Writing your own layers is not that daunting if you have a certain understanding on how they work. According to the TensorFlow documentation

Many machine learning models are expressible as the composition and stacking of relatively simple layers, and TensorFlow provides both a set of many common layers as a well as easy ways for you to write your own application-specific layers either from scratch or as the composition of existing layers.

Which is pretty much True in the sense that these layers can be written like calling functions with arguments. Here in the tf.keras.layers package the layers that we want to define are treated as objects. So to construct a simple layer by yourself all you need is to construct the layer object and you are pretty much good to go.

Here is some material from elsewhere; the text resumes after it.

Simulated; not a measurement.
{"formula": "Li2Pd3B", "space_group": "P4_332", "property": "sound speeds, the Debye temperature, and rough estimates of the thermal conductivity", "method": {"name": "Christoffel's equation for sound, starting from the crystal as relaxed in rVV10", "program": "VASP 6.6.1", "run_in": "rVV10", "by_quantity": ["Debye temperature, longitudinal speed of sound, transverse speed of sound: rVV10, from the elastic constants"], "in_general": "The elastic constants, from strained cells in the ground state's own method, give the speeds and the Debye temperature. Cahill's model gives the conductivity of a glass, and Slack's formula a rough one for the crystal, with no scattering calculated and the anharmonicity guessed from Poisson's ratio. In our test on 51 measured crystals, with r²SCAN's elastic constants, Slack's was typically off by a factor of 2.6, either way. The ground state's own program gives the stresses. Our own scripts fit the elastic constants to them, and apply the published formulas."}, "caution": "Some of these results are doubtful; see the notes after them.", "structure": {"cell": {"a": 6.859}, "sites": [["Li", "8c", 0.4455, 0.4455, 0.4455], ["Pd", "12d", 0.125, 0.6944, 0.5556], ["B", "4a", 0.125, 0.125, 0.125]], "relaxed_in": "rVV10", "starting_structure": "a measured one from the Crystallography Open Database"}, "values": {"longitudinal_sound_speed_of_a_polycrystal_in_km/s": 4.66, "shear_sound_speed_of_a_polycrystal_in_km/s": 2.02, "Debye_mean_of_the_sound_speeds_in_km/s": 2.24, "highest_sound_speed_in_any_direction_in_km/s": 4.99, "lowest_sound_speed_in_any_direction_in_km/s": 1.43, "acoustic_impedance_of_a_polycrystal_in_MRayl": 33.0, "Debye_temperature_from_the_elastic_constants_in_K": 281, "least_lattice_thermal_conductivity_at_300_K_by_Cahill's_model_in_W/(m_K)": 0.78, "lattice_thermal_conductivity_at_300_K_by_Slack's_formula_in_W/(m_K)": null}, "notes_on_the_results": {"notes": ["Sound, from the elastic constants by VASP's rVV10: in a polycrystal 4.66 km/s lengthwise and 2.02 in shear, from a bulk modulus of 116 GPa, a shear modulus of 28.8 GPa and a density of 7.08 g/cm³. Its acoustic impedance is 33.0 MRayl.", "The three waves' speeds in km/s are 4.36, 2.54 and 2.54 along a. Over all directions they range from 1.43 to 4.99.", "Debye temperature: 281 K, from a mean speed of 2.24 km/s, which is over the single crystal's directions and weights the slowest waves most.", "Cahill's model gives 0.78 W/(m K) at 300 K for the conductivity that its lattice would have as a glass, which is roughly the least that it could have.", "In rVV10 it is a metal, whose electrons carry and scatter heat, so Slack's estimate is left out.", "A strain moves atoms by up to 0.11 Å, so a constant may depend on the strain's size."]}, "run_times": {"this_calculation": ["The learned potential PET-OMat, finite-difference Hessian to precondition DFT's relaxation, 3 runs (24 atoms): 8 to 10 s each on 4 vCPUs, summing to 28 s.", "VASP, rVV10 relaxation in a fixed cell for the elastic constants, 3 runs (24 atoms, 9×9×9 k-mesh): from 4.3 min (2 steps) to 1.9 h (10 steps) on 32 vCPUs, summing to 3.8 h.", "VASP, rVV10 single point for the elastic constants (24 atoms, 9×9×9 k-mesh): 1.9 min on 32 vCPUs (AMD EPYC).", "Together these used 124 vCPU-hours."]}}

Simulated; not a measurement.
{"formula": "C18H18AuN6NaO2S6", "space_group": "P-1", "property": "relaxed structure and formation energy", "method": {"name": "r²SCAN+rVV10", "program": "dft", "known_error": "On molecular and organic crystals with hydrogen in our tests, none with a Hubbard U, it put 14 formation energies 0.1 eV per atom below their measured enthalpies, and made volumes 5% too small, on average. Its competing phases and elements may have used one too. Put on one zero, their energies agreed within 0.13 meV per atom in nine of ten, but about one magnetic run in fifty ended in another state."}, "notes": ["The values with spin–orbit coupling rest on a further run, with no atom moved. All the others leave it out.", "The hull is built from a list of measured and predicted phases of these elements, in the same method. Most of those were relaxed by a learned potential and then loosely by DFT, which in a few left the potential's cell as it was.", "In our tests the cohesive energies of 22 transition metals missed by 0.4 eV per atom on average, and a compound carries its elements' errors in proportion.", "The formation energy leaves out zero-point energy, which matters with so much hydrogen.", "An organic compound can lie far above the hull and still keep, since its bonds change only over high barriers.", "The groups are judged by their atoms' distances, and leave out bonds to metals.", "A label such as C1 counts that element's sites, in the structure's order.", "Our list of phases has no other structure of this formula, so none was compared.", "In our tests on compounds of Rh, Ir, Pd, Pt or Au with oxygen or a halogen, the gap in r²SCAN+rVV10 was typically 30 to 50% narrower than HSE06's, which may itself be too wide."], "values": {"formation_energy_eV_per_atom": -0.125, "energy_above_hull_meV_per_atom": 202, "cohesive_energy_eV_per_atom": 4.72, "band_gap_eV": 1.54, "gap_is_direct": true, "least_direct_gap_eV": 1.54, "density_g_per_cm3": 2.07, "volume_Å3_per_atom": 11.74, "magnetic_order": "none", "formation_energy_with_spin_orbit_eV_per_atom": -0.126, "band_gap_with_spin_orbit_eV": 1.56, "least_direct_gap_with_spin_orbit_eV": 1.56, "covalent_groups_of_non_metals_per_formula_unit": {"C6H2N2S3": 2, "C3H7NO": 2}, "dimensions_of_bonding": 2, "is_polar": false, "nearest_neighbours_Å": {"C–H": 1.08, "C–O": 1.23, "C–N": 1.34, "C–C": 1.38, "N–S": 1.61, "C–S": 1.75, "Na–O": 2.28, "Au–S": 2.32}, "neighbours": {"Na": "2 O at 2.28 Å, 2 N at 2.44 Å and 2 S at 3.11 Å [2 more S at 3.46 Å]", "Au": "4 S (2 at 2.32 and 2 at 2.33 Å) [AuS₄ square]", "C1 and C6": "1 H at 1.08 Å and 2 C at 1.38 to 1.41 Å (C–C–C 119°)", "C2 and C4": "2 C at 1.38 to 1.44 Å (121° apart) and 1 S at 1.75 Å", "C3 and C5": "1 N at 1.35 Å and 2 C at 1.40 to 1.44 Å", "C7": "1 H at 1.10 Å, 1 O at 1.23 Å and 1 N at 1.34 Å (O–C–N 125°)", "C8 and C9": "3 H at 1.09 Å and 1 N at 1.45 Å", "O": "1 C at 1.23 Å and 1 Na at 2.28 Å", "N1": "1 C at 1.35 Å, 1 S at 1.62 Å (C–N–S 106°) and 1 Na at 2.44 Å", "N2": "1 C at 1.35 Å and 1 S at 1.61 Å (C–N–S 107°)", "N3": "3 C (1 at 1.34 and 2 at 1.45 Å)", "H1, H2, H3, H4, H5, H6, H7, H8 and H9": "1 C at 1.08 to 1.10 Å", "S1": "1 C at 1.75 Å and 1 Au at 2.33 Å (C–S–Au 104°)", "S2": "1 C at 1.75 Å, 1 Au at 2.32 Å (C–S–Au 104°) and 1 Na at 3.11 Å", "S3": "2 N at 1.61 and 1.62 Å (101° apart)"}, "shortest_distances_of_other_pairs_Å": {"Na–C": 3.36}, "lowest_mixture_of_other_formulas": [{"formula": "C", "share_of_atoms": 0.314}, {"formula": "NH4CH2O2N", "space_group": "Ibam", "share_of_atoms": 0.211, "formation_energy_eV_per_atom": -0.731, "structure_is_from": "the Materials Project"}, {"formula": "(NH4)2S5", "space_group": "P2_1/c", "share_of_atoms": 0.192, "formation_energy_eV_per_atom": -0.3, "structure_is_from": "the Materials Project"}, {"formula": "(NH4)2S", "space_group": "Fm-3m", "share_of_atoms": 0.141, "formation_energy_eV_per_atom": -0.377, "structure_is_from": "OQMD"}, {"formula": "NaAuS2", "space_group": "P2_1/c", "share_of_atoms": 0.077, "formation_energy_eV_per_atom": -0.612, "structure_is_by_analogy": true}, {"formula": "C3H6N6", "space_group": "P2_1/c", "share_of_atoms": 0.064, "formation_energy_eV_per_atom": -0.23}], "energy_above_that_mixture_meV_per_atom": 202}, "structure": {"cell": {"a": 8.453, "b": 8.46, "c": 9.099, "alpha": 104, "beta": 95.68, "gamma": 101.73}, "sites": [["Na", "1a", 0, 0, 0], ["Au", "1b", 0, 0, 0.5], ["C", "2i", 0.0437, 0.5334, 0.7912], ["C", "2i", 0.0563, 0.3714, 0.7274], ["C", "2i", 0.1465, 0.6268, 0.9288], ["C", "2i", 0.1667, 0.2974, 0.8034], ["C", "2i", 0.2615, 0.5539, 0.0012], ["C", "2i", 0.2701, 0.3882, 0.9371], ["C", "2i", 0.2811, 0.2238, 0.3067], ["C", "2i", 0.4382, 0.7553, 0.7415], ["C", "2i", 0.4998, 0.2987, 0.5229], ["O", "2i", 0.2195, 0.1737, 0.17], ["N", "2i", 0.1565, 0.7876, 0.004], ["N", "2i", 0.3547, 0.6601, 0.1293], ["N", "2i", 0.4405, 0.2558, 0.36], ["H", "2i", 0.04, 0.4103, 0.2651], ["H", "2i", 0.2061, 0.2461, 0.3985], ["H", "2i", 0.3541, 0.3327, 0.9932], ["H", "2i", 0.3523, 0.6333, 0.7174], ["H", "2i", 0.3695, 0.8472, 0.7232], ["H", "2i", 0.3999, 0.3132, 0.5881], ["H", "2i", 0.4045, 0.5854, 0.4424], ["H", "2i", 0.447, 0.8001, 0.4497], ["H", "2i", 0.4992, 0.793, 0.8598], ["S", "2i", 0.0629, 0.7387, 0.4507], ["S", "2i", 0.1724, 0.0866, 0.7334], ["S", "2i", 0.2994, 0.8344, 0.151]], "relaxed_in": "r²SCAN+rVV10", "before_relaxation": {"source": "a measured one from the Crystallography Open Database", "space_group": "P-1", "cell": {"a": 8.469, "b": 8.653, "c": 9.208, "alpha": 106.47, "beta": 95.29, "gamma": 98.94}, "sites": [["Na", "1a", 0, 0, 0], ["Au", "1b", 0, 0, 0.5], ["C", "2i", 0.0488, 0.5316, 0.7906], ["C", "2i", 0.0596, 0.3698, 0.7269], ["C", "2i", 0.1483, 0.6217, 0.9298], ["C", "2i", 0.1662, 0.2934, 0.8025], ["C", "2i", 0.2581, 0.5458, 0.0017], ["C", "2i", 0.2648, 0.3797, 0.9365], ["C", "2i", 0.2815, 0.2167, 0.3046], ["C", "2i", 0.4435, 0.7583, 0.7497], ["C", "2i", 0.4984, 0.2929, 0.5174], ["O", "2i", 0.2194, 0.1698, 0.1695], ["N", "2i", 0.1579, 0.7817, 0.0061], ["N", "2i", 0.3483, 0.6484, 0.1307], ["N", "2i", 0.438, 0.2513, 0.3548], ["H", "2i", 0.0223, 0.4199, 0.2569], ["H", "2i", 0.212, 0.2287, 0.3779], ["H", "2i", 0.3347, 0.3295, 0.9833], ["H", "2i", 0.3753, 0.6525, 0.728], ["H", "2i", 0.379, 0.8368, 0.7373], ["H", "2i", 0.4094, 0.2996, 0.575], ["H", "2i", 0.4285, 0.6032, 0.4504], ["H", "2i", 0.446, 0.7903, 0.4654], ["H", "2i", 0.4977, 0.7918, 0.853], ["S", "2i", 0.0572, 0.7391, 0.4515], ["S", "2i", 0.1719, 0.0829, 0.7284], ["S", "2i", 0.295, 0.8241, 0.1539]]}}, "measured": ["Measured at 100 K: a = 8.469 Å, b = 8.653 Å, c = 9.208 Å, α = 106.47°, β = 95.29° and γ = 98.94° (Bolligarla and Das, CrystEngComm, 2010; COD 7212740). The relaxed volume is 3.5% smaller. In the measured cell, the relaxed fractional coordinates put every atom but H within 0.12 Å of its measured place, and every H within 0.23 Å. A measured place of H is often rough, above all where it was found with X-rays, which hardly see H and put it too near the atom that it is bonded to."], "notes_on_the_results": {"notes": ["DFT reaches this structure both by itself and after a learned potential has taken the relaxation's first steps. No distortion of lower symmetry was looked for, except any that an order of spins or orbitals brings, so the crystal may be unstable against one.", "The strongest bonds, judged by their lengths, form layers, and the shortest contact between those is H–H at 2.67 Å. Between atoms other than H it is C–N at 3.19 Å.", "The formation energy is relative to bcc Na, fcc Au, graphite, O₂ molecules, N₂ molecules, H₂ molecules and orthorhombic S₈.", "No moments survive from a start with parallel spins.", "The band gap is direct, at Γ."]}, "run_times": {"relaxation_and_ground_state": ["The learned potential PET-MAD, first guess at the structure, which DFT may not use (52 atoms): 35 s on 4 vCPUs (AMD EPYC).", "r²SCAN+rVV10 single point, 3 runs (52 atoms, 18 k-points): from 12 s to 22 s (spin-polarised) on 16 vCPUs (AMD EPYC), summing to 53 s.", "r²SCAN+rVV10 relaxation, 4 runs (52 atoms): from 15 s (18 k-points, 2 steps) to 53 s (18 k-points, 16 steps) on 16 vCPUs (AMD EPYC), summing to 2.3 min.", "r²SCAN+rVV10 single point with band energies, 2 runs (52 atoms, 18 k-points): 15 s (bands at 22 k-points) and 31 s (bands at 76 k-points) on 16 vCPUs (AMD EPYC).", "r²SCAN+rVV10+SOC single point with band energies (52 atoms, 18 k-points, bands at 13 k-points): 32 s on 16 vCPUs (AMD EPYC).", "Together these used 74 vCPU-minutes."]}}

Some widely used layers include

  1. Conv1D
  2. Conv2D
  3. AvgPool1D
  4. Dense
  5. Flatten
  6. LSTMCell

and many more. To start defining your own layers is no hidden secret and can be easily achieved by doing (we will be looking at Sequential layers here)

model = tf.keras.models.Sequntial()

or


model = tf.compat.v1.keras.Sequential()

or


model = tf.compat.v1.keras.models.Sequential()

Here the most important task of defining the type of your layers is done. Let’s look at some of these layers and their functions one by one. Once you are ready with your network or at least have an idea of how many layers you would like to write for a standard result you can proceed to now defining them. What Sequential essentially does it groups a linear stack of layers. Once you have done that now you are ready to construct your own layer objects.

After declaring above you can either do

model = tf.keras.models.Sequential()

model.add(tf.keras.layers.Dense(8, input_dim=16))

OR

model = tf.keras.Sequentail([ tf.keras.layers.Dense(8, input_dim=18)])

Both these methods will help you achieve your goal of writing your own layers. To begin with let’s build our own complete network and understand each parameters.

model = tf.keras.models.Sequential([
  
  tf.keras.layers.Conv2D(64, (3,3), activation='relu', input_shape=(28, 28, 1)),

  # Max pooling as we will take maximum value which is a 2X2 poll so every 4 pixels go to 1
  tf.keras.layers.MaxPooling2D(2, 2),

  # Another layer
  tf.keras.layers.Conv2D(64, (3,3), activation='relu'),
  tf.keras.layers.MaxPooling2D(2,2),

  # Converts the input to 1D set instead of the square we saw earlier
  tf.keras.layers.Flatten(),

  # Adds a layer of neurons
  tf.keras.layers.Dense(128, activation='relu'),

  # The last layers have specific number of neurons, ask me why! :)

  tf.keras.layers.Dense(10, activation='softmax')
])

Now once we have built our layer, let’s try to understand it one by one. We have already seen in brief about Sequential(), let’s now dive into the layers. The module tf.keras.layers.Layer has different classes defined for all different kinds of models some of which are also listed above.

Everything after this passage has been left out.